The Big Gay Al's Food Adventures
I started my first batch of Kimchi last night. Adapted the recipe slightly but hopefully not enough to stop the cabbage fermenting.
Already had a taste this morning and as a fresh kimchi it tastes pretty good so hopefully after a week it will have done it’s thing and have the sour taste from the fermentation.
I didn’t have ground chilli peppers – just dried chopped chilli so it doesn’t have quite the characteristic red of a usual kimchi. I need to find my nearest Korean supermarket!
The recipe I used can be found Here
Kimchi is a spicy fermented cabbage that can be found all over Korea – and there are as many varieties of it as there are Koreans I suspect. Everyone will have their own favourite recipe, from a very Western palate friendly White Kimchi to a very old, pungent kimchis that are almost paste like.
Aside from the brined cabbage and the spring onions and radish I also added garlic, ginger, anchovy fillets, sugar, fish sauce and lots of red chilli flakes.
Only 2 days later but already the kimchi is fermenting well, bubbles rising and the lid popping when I open it.
As for the smell and taste – the smell is still sweet and spicy – not really pungent of the cabbage yet. The taste has developed more and the spice is more complex with the garlic and ginger mellowed but the chilli coming more to the fore.
I suspect it will be ready tomorrow – Tuesday at the latest, at which stage I will refrigerate it to slow the fermentation right down.
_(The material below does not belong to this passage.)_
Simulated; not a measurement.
{"material": "ScAg on GaAs(110)", "family": "metallic compounds on III–V and II–VI semiconductors", "design": {"semiconductor": "GaAs", "face": "(110)", "contact": "ScAg"}, "name": "ScAg on GaAs(110)", "semiconductor": "GaAs", "semiconductor_face": "(110)", "contact": "ScAg", "contact_structure": "relaxed from COD 1509537", "contact_space_group": "Pm-3m", "spin": "none, so any magnetic order is left out", "terminating_element": null, "segregated_element": null, "method": "Periodic cells of alternating semiconductor and contact, each with two interfaces and its own orientation of the contact, which takes the strain. The learned potential PET-MAD chose each cell's endings and arrangement. Our DFT code then relaxed all but the semiconductor's middle in r²SCAN (PAW, 480 eV). A barrier joins r²SCAN's Fermi level to the bulk's HSE06 band edges through the electrostatic potential in that middle, with spin–orbit coupling in the valence edge. It and the interface energy are means of the cell's two interfaces. The interface energy is against the bulk semiconductor and the strained contact, whose strain energy is the learned potential's, at the chemical potentials given, which are in the middle of any range that is left free, and against the pure element for any added atoms. That with no reservoir has each cell at the potentials that favour it least, of those that the two crystals allow. A relaxation has settled once its forces are under 0.12 eV/Å and the next step promises under 0.03 eV, or once they are under 0.35 eV/Å and two steps have gained under 0.03 eV.", "check_against_measurements": {"summary": "This method failed its comparison with measurements on such contacts. Against 47 published barriers of cleanly laid contacts on III–V crystals, nearly all pure metals and two on an antimony-covered face, it was 0.30 eV off (root mean square), and 0.19 eV too low on average. The difference between two contacts on one crystal was 0.22 eV off, which is worse than the 0.17 eV of predicting none, though the difference between two semiconductors under one metal did beat that. These compounds, the ordered alloys and interface energies are unchecked. So these values are this method's, and aren't known to be a real contact's.", "properties": {}}, "notes": ["arsenic's chemical potential is against its layers as r²SCAN relaxed them, which lie much further apart than in grey arsenic", "every interface is clean and at 0 K; the search lets the outer 3 to 4 Å of each crystal mix, which for a reactive metal can take up most or all of the contact, as that may be only 11 Å thick", "the search is short and can miss the lowest arrangement, and the barriers have no image lowering or band bending", "the k-mesh is shifted to leave out the zone's centre, so states at a band's very edge aren't sampled; a negative barrier means that the Fermi level lies in the band, and its size is rough", "VASP supplied the band edges' small steps from the k-mesh to the true extrema, and the spin–orbit shift"], "caution": "Some of these results are doubtful; see the notes after them.", "electron_barrier_eV": 0.25, "hole_barrier_eV": 0.97, "hse06_band_gap_eV": 1.23, "interface_energy_J_per_m2": -0.94, "interface_energy_with_no_reservoir_J_per_m2": -0.46, "values_are": "means over the cells", "cells_without_a_result": 0,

Yesterday when I opened the pot of kimchi, so much gas had gathered that it sprayed me with spicy brine as it popped open! This morning I have opened it very carefully (and away from me) but this morning the fermentation seems to have slowed. I think it is now time to refrigerate it. My other main observation is the smell – it filled my kitchen instantly with a spicy, sweet, sour spicy garlicky smell. I’m conscious that many would find this malodorous emmination offensive, however I will admit that it gets me salivating!!